Should we expect them as readers? Should we write them as authors? How do we resolve a story without falling back on the old Disney cliché?
Disney movies such as Sleeping Beauty, Beauty and the Beast, and Cinderella all make use of the trope known as the story-tale happy ending. While happy endings can be as diverse as any plot mechanism, Disney classics tend to fall into a standard model
- Prince saves Beauty
- Beauty becomes Princess
- Prince and Princess live happily ever after
The more you read the more you will realize that outside of fairytales, literature tends to abhor happy endings. Instead, a great bevy of literature relies on a much different kind of ending—the standard resolution. The standard resolution refers to the ‘wrapping up’ of story events. Characters achieve their desired ends, whether those ends are deemed good or evil.
Literature is changing—it’s evolving, to borrow a term from the Life Sciences. Today a resolution can be, and is frequently, ambiguous. Think of books like The Road, wherein the resolution involves some imagination on the part of the reader. Ambiguous endings may not feel as satisfying as standard resolutions, but they can leave the reader with a permanent yearning, a desire to unravel the mystery of the ending. Sometimes ambiguous endings hint at dire resolutions.
The unhappy ending, still a form of the standard resolution, can upset readers.

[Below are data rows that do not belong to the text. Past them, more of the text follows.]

S -7.353 16.992 7.551
S -3.682 16.996 7.575
S 0 16.985 7.567
S 3.676 16.981 7.556
Zr -0.003 0.016 8.939
Zr 11.007 12.754 8.936
Zr -9.183 15.916 8.94
Zr 7.352 19.084 8.935
Zr 3.723 0.025 8.959
Zr 11.046 0.002 8.997
Zr 1.839 3.195 9.007
Zr 5.522 3.202 9.032
Zr 9.203 3.189 9.005
Zr 12.882 3.187 8.974
Zr 16.562 3.171 8.969
Zr 20.214 3.179 8.99
Zr -0.006 6.37 8.99
Zr 3.68 6.379 9.003
Zr 7.365 6.38 8.996
Zr 11.04 6.377 8.973
Zr 14.71 6.37 8.951
Zr 18.382 6.366 8.974
Zr -1.842 9.555 8.989
Zr 1.841 9.56 9.006
Zr 5.522 9.567 9.01
Zr 9.197 9.569 8.983
Zr 12.866 9.573 8.968
Zr 16.544 9.551 8.975
Zr -3.683 12.737 8.99
Zr 0.003 12.741 9.006
Zr 3.688 12.748 9.023
Zr 14.699 12.73 8.991
Zr 7.375 12.758 8.98
Zr -5.509 15.921 9.007
Zr -1.831 15.924 9.003
Zr 1.851 15.926 9.01
Zr 5.541 15.936 8.98
Zr 9.222 15.942 9.028
Zr -3.661 19.108 9.032
Zr 3.689 19.108 8.984
S -0.007 2.096 10.44
S 3.676 2.114 10.448
S 11.046 2.127 10.434
S 14.72 2.124 10.416
S 18.38 2.129 10.41
S -1.848 5.305 10.423
S 1.832 5.306 10.443
S 9.205 5.317 10.433
S 12.88 5.313 10.409
S 16.547 5.31 10.402
S -3.687 8.489 10.417
S -0.008 8.49 10.435
S 3.677 8.493 10.448
S 7.364 8.498 10.438
S 11.039 8.5 10.415
S 14.711 8.489 10.402
S -5.525 11.675 10.423
S -1.847 11.675 10.435
S 5.531 11.684 10.446
S 9.205 11.682 10.429
S 12.874 11.666 10.411
S -7.383 14.873 10.44
S -3.685 14.861 10.443
S -0.002 14.865 10.448
S 3.689 14.875 10.446
S -5.527 18.054 10.448
S 1.846 18.056 10.439
S 5.524 18.057 10.429
S 7.361 2.126 10.457
S 5.518 5.318 10.453
S 1.835 11.678 10.452
S 11.065 14.749 10.518
S 7.375 14.876 10.463
S -1.831 18.047 10.453
S -9.142 18.082 10.522
S 9.11 18.135 10.517
Zr 10.996 16.968 11.48

A slab (S72Zr37, net moment 4 μB), relaxed in r2SCAN+rVV10:
109
Lattice="22.0701 0 0 -11.035 19.1132 0 0 0 19" pbc="T T F"
S 1.841 1.07 7.525
S 5.536 1.072 7.528
S 16.54 1.072 7.531
S 20.232 1.07 7.525
S 3.684 4.247 7.544
S 18.391 4.247 7.545
S 1.84 7.432 7.549
S 5.522 7.433 7.549
S 0.002 10.62 7.538
S 3.682 10.622 7.55
S 7.362 10.618 7.545
S 11.038 10.601 7.53
S 14.714 10.618 7.547
S 9.193 13.8 7.526
S 12.883 13.8 7.527
S -7.348 16.986 7.526
S -3.675 16.993 7.546
S 3.681 16.993 7.545
S 7.352 16.988 7.527
S 9.199 1.065 7.556
S 12.876 1.065 7.557
S 0.002 4.246 7.551
S 7.362 4.247 7.555
S 11.038 4.248 7.556
S 14.714 4.248 7.557
S -1.835 7.432 7.551
S 9.201 7.432 7.555
S 12.875 7.432 7.557
S 16.553 7.433 7.551
S -3.677 10.622 7.552
S -5.518 13.806 7.555
S -1.839 13.804 7.552
S 1.844 13.805 7.552
S 5.523 13.807 7.552
S 0.003 16.992 7.551
S 11.037 16.99 7.558
Zr 0.001 0.049 8.924
Zr 3.74 0.035 8.919
Zr 18.336 0.036 8.924
Zr 11.037 12.677 8.923
Zr -9.154 15.905 8.925
Zr 9.158 15.905 8.925
Zr 11.038 0.003 8.996
Zr -1.85 3.207 8.988
Zr 1.852 3.207 8.985
Zr 5.528 3.207 9.004
Zr 9.203 3.189 9.003
Zr 12.873 3.188 9.005
Zr 16.546 3.206 9.005
Zr -3.675 6.384 8.99
Zr 0.002 6.379 8.988
Zr 3.679 6.385 8.987
Zr 7.361 6.371 8.994
Zr 11.037 6.367 9.004
Zr 14.714 6.371 8.998
Zr 9.185 9.541 9.003
Zr 12.89 9.54 9.004
Zr -5.504 9.552 8.991
Zr -1.832 9.561 8.993
Zr 1.836 9.561 8.991
Zr 5.509 9.553 8.988
Zr -7.343 12.722 8.991
Zr -3.67 12.74 8.991
Zr 0.003 12.737 8.993
Zr 3.675 12.741 8.989
Zr 7.347 12.725 8.988
Zr -5.492 15.928 8.989
Zr -1.826 15.921 8.99
Zr 1.833 15.922 8.991
Zr 5.498 15.93 8.988
Zr -3.654 19.111 9.004
Zr 3.659 19.111 9.005
S 0.003 2.098 10.434
S 3.686 2.113 10.418
S 7.356 2.124 10.444
S 11.037 2.122 10.444
S 14.718 2.123 10.447
S 18.388 2.114 10.422
S -1.836 5.306 10.435
S 1.841 5.305 10.433
S 5.518 5.314 10.437
S 9.195 5.312 10.443
S 12.879 5.312 10.445
S 16.556 5.314 10.439
S -3.675 8.496 10.446
S 0.002 8.493 10.434
S 3.68 8.496 10.443
S 7.355 8.495 10.437
S 11.037 8.499 10.445
S 14.719 8.495 10.44
S -5.519 11.684 10.437
S -1.839 11.683 10.435
S 1.844 11.683 10.435
S 5.524 11.684 10.434
S 9.21 11.681 10.42
S 12.863 11.681 10.422
S -7.378 14.881 10.435
S -3.681 14.869 10.436
S 0.002 14.866 10.446
S 3.685 14.869 10.436
S 7.382 14.88 10.435
S -1.835 18.049 10.439
S 1.839 18.05 10.439
S -5.523 18.064 10.42
S 5.527 18.063 10.422
S 11.037 14.777 10.491
S -9.114 18.099 10.489
S 9.122 18.097 10.491
Zr 11.039 16.991 11.475

A slab (S72Zr37, charge +1, net moment 3 μB), relaxed in r2SCAN+rVV10:
109
Lattice="22.0701 0 0 -11.035 19.1132 0 0 0 19" pbc="T T F"
S 1.839 1.062 7.516
S 5.53 1.068 7.521
S 9.197 1.065 7.546
S 12.876 1.065 7.547
S 16.541 1.068 7.523
S 20.233 1.063 7.516
S 0 4.238 7.534
S 3.683 4.242 7.534
S 7.361 4.245 7.545
S 14.712 4.245 7.547
S 18.389 4.242 7.536
S -1.84 7.429 7.528
S 1.841 7.429 7.527
S 5.522 7.431 7.534
S 9.201 7.431 7.546
S 12.872 7.431 7.546
S 16.55 7.431 7.535
S -3.681 10.619 7.528
S 0.001 10.618 7.524
S 3.683 10.619 7.528
S 7.364 10.618 7.537
S 11.036 10.605 7.523
S 14.708 10.618 7.537
S -5.525 13.808 7.537
S -1.841 13.806 7.528
S 1.843 13.807 7.528
S 5.527 13.808 7.536
S 9.195 13.803 7.518
S 12.877 13.803 7.518
S -7.355 16.987 7.518
S -3.68 16.994 7.537
S 0.001 16.993 7.535
S 3.682 16.995 7.538
S 7.357 16.987 7.518
S 11.036 16.988 7.547
S 11.037 4.247 7.553
Zr 0.001 0.036 8.92
Zr 3.733 0.029 8.916
Zr 18.34 0.03 8.916
Zr 11.036 12.683 8.918
Zr -9.164 15.909 8.922
Zr 9.164 15.908 8.922
Zr 11.036 0.002 8.98
Zr -1.847 3.199 8.97
Zr 1.85 3.197 8.967
Zr 5.526 3.202 8.99
Zr 9.2 3.187 8.992
Zr 12.872 3.187 8.994
Zr 16.546 3.203 8.992
Zr -3.677 6.377 8.969
Zr 0.002 6.374 8.963
Zr 3.679 6.376 8.968
Zr 7.36 6.37 8.978
Zr 11.036 6.367 8.993
Zr 14.712 6.37 8.98
Zr 9.187 9.542 8.991
Zr 12.886 9.542 8.991
Zr -5.511 9.553 8.97
Zr -1.836 9.557 8.963
Zr 1.838 9.557 8.963
Zr 5.513 9.552 8.969
Zr -7.349 12.727 8.973
Zr -3.674 12.74 8.965
Zr 0.001 12.739 8.964
Zr 3.676 12.74 8.965
Zr 7.349 12.726 8.972
Zr -5.501 15.927 8.972
Zr -1.833 15.924 8.969
Zr 1.834 15.924 8.97
Zr 5.502 15.928 8.972
Zr -3.659 19.111 8.989
Zr 3.661 19.111 8.992
S 0.002 2.099 10.415
S 3.68 2.115 10.405
S 7.353 2.121 10.425
S 11.036 2.119 10.43
S 14.719 2.121 10.427
S 18.392 2.114 10.408
S -1.836 5.305 10.41
S 1.838 5.304 10.409
S 5.513 5.313 10.42
S 9.193 5.311 10.429
S 12.879 5.311 10.43
S 16.559 5.314 10.422
S -3.674 8.496 10.41
S 0.001 8.493 10.404
S 3.677 8.496 10.409
S 7.35 8.496 10.421
S 11.036 8.5 10.426
S 14.721 8.496 10.422
S -5.519 11.683 10.412
S -1.839 11.68 10.405
S 1.841 11.68 10.405
S 5.521 11.683 10.411
S 9.205 11.683 10.408
S 12.867 11.683 10.408
S -7.377 14.878 10.418
S -3.681 14.866 10.411
S 0.001 14.862 10.41
S 3.684 14.865 10.412
S 7.379 14.878 10.418
S -1.837 18.044 10.422
S 1.838 18.044 10.423
S -5.523 18.058 10.407
S 5.526 18.057 10.408
S 11.036 14.779 10.489
S -9.119 18.095 10.488
S 9.122 18.095 10.488
Zr 11.036 16.99 11.484

N 3.19 0.834 -5.699
Zn 0.022 4.63 -5.296
Ga 4.794 -3.622 -5.189
Ge 3.208 -0.957 -5.177
Ga 4.799 1.779 -5.181
Ga 1.605 1.856 -5.219
Ge -3.195 4.542 -5.171
Ge 3.147 4.543 -5.242
Zn 6.332 4.481 -5.173
Ga -1.568 1.93 -5.148
N 3.159 -1.005 -3.299
N -1.511 1.856 -3.218
N 1.482 1.858 -3.228
Ge -0.023 0.931 -2.589
Zn 3.167 0.909 -2.601

N in place of one Ga atom (Ga15Ge8N33Zn8, charge +2), loosely relaxed in r2SCAN:
64
Lattice="6.3952 5.4794 -5.1858 6.3952 -5.4794 -5.1858 -6.3952 5.4794 -5.1858" pbc="T T T"
N 6.391 4.639 -13.527
Ga 4.797 3.665 -12.973
Ga 7.976 3.659 -12.934
N 6.345 1.009 -11.072
N 4.728 3.671 -11.022
N 8.065 3.666 -10.993
N 1.651 9.105 -11.024
N 9.654 0.858 -10.916
N 1.668 3.263 -10.907
N 3.161 6.252 -10.917
N 2.851 1.07 -10.845
N 1.599 1.848 -10.459
Ga 7.999 1.825 -10.366
Zn 6.403 4.641 -10.374
Zn 0.029 10.063 -10.352
Ga 4.771 1.882 -10.338
Ge 3.224 4.471 -10.324
Ga 1.59 7.273 -10.346
N 1.522 1.841 -8.708
N 3.172 -0.99 -8.485
N 9.569 -1.02 -8.477
N 3.215 4.47 -8.478
N 4.894 1.84 -8.413
N 7.909 1.83 -8.423
N -1.53 1.859 -8.416
N -1.523 7.306 -8.409
N 1.512 7.31 -8.398
N 6.416 -0.86 -8.304
N -0.01 4.637 -8.336
N 6.403 4.678 -8.289
Ge -0.018 0.948 -7.864
Ga 7.984 -1.875 -7.794
Ga 4.789 -1.803 -7.788
Zn 3.192 0.926 -7.835
Ge 6.409 0.934 -7.769
Zn 9.583 0.894 -7.78
Ga -1.617 3.694 -7.757
Ga 1.592 3.683 -7.842
Ga 7.994 3.656 -7.788
Ge -0.008 6.422 -7.764
Zn 3.213 6.388 -7.774
Ga 4.819 3.672 -7.747
N 0.009 1.075 -5.982
N 6.403 0.958 -5.89
N 1.691 3.66 -5.887
N 6.74 -4.288 -5.779
N 4.693 -1.812 -5.845
N 3.194 0.866 -5.795
N -1.766 3.73 -5.805
N 4.739 3.677 -5.804
Ga 4.829 -3.591 -5.152
Ge 3.184 -0.912 -5.186
Zn 6.363 -0.941 -5.169
Ga -1.621 1.832 -5.192
Ga 1.614 1.844 -5.237
Ga 4.799 1.815 -5.185
Ge 3.2 4.545 -5.182
Zn -0.003 4.576 -5.183
Ge -3.322 4.572 -5.146
N 3.188 -0.965 -3.3
N 1.542 1.836 -3.309
N -1.472 1.832 -3.209
Zn 3.175 0.939 -2.607
Ge 0.085 0.983 -2.598

N in place of one Ga atom (Ga15Ge8N33Zn8, charge -2), loosely relaxed in r2SCAN:
64
Lattice="6.3952 5.4794 -5.1858 6.3952 -5.4794 -5.1858 -6.3952 5.4794 -5.1858" pbc="T T T"
N 6.404 4.652 -13.548
Ga 4.819 3.665 -12.962
Ga 7.997 3.68 -12.976
Zn 3.205 6.38 -12.958
N 6.449 1.022 -11.084
N 1.472 3.541 -11.102
N 3.351 0.758 -11.027
N 4.694 3.607 -11.02
N 8.075 3.677 -11.021
N 1.711 9.118 -11.011
N 9.66 0.892 -10.918
N 3.119 6.218 -10.927
Ga 4.774 1.768 -10.394
Ga 8.041 1.839 -10.38
N 0.936 2.333 -10.36
Ge 3.102 4.389 -10.41
Ga 1.6 7.294 -10.365
Zn 0.116 10.232 -10.405
Zn 6.361 4.528 -10.324
N 3.206 -1.022 -8.524
N 9.604 -1.002 -8.473
N 3.167 4.434 -8.528
N 6.38 -0.836 -8.352
N -1.502 1.815 -8.424
N 4.915 1.848 -8.436
N 7.921 1.834 -8.431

Writers are often warned not to write unhappy endings, for fear of provoking readers. Unhappy endings are so unpopular that true occurrences in literature are rare.
Myself, I prefer standard resolutions with a pinch of ambiguity. In essence, I strive to resolve or hint at resolving events. I abhor happy endings, as I feel they cheapen writing and upset the natural culmination of events. I despise most of all unearned happy endings.
How do I avoid unearned resolutions? I get to know my characters. I study them closely and follow the chain of events that unfolds in the story. Quite often, if an ending feels unearned, it is not the ending that is flawed but rather something in the middle of the story.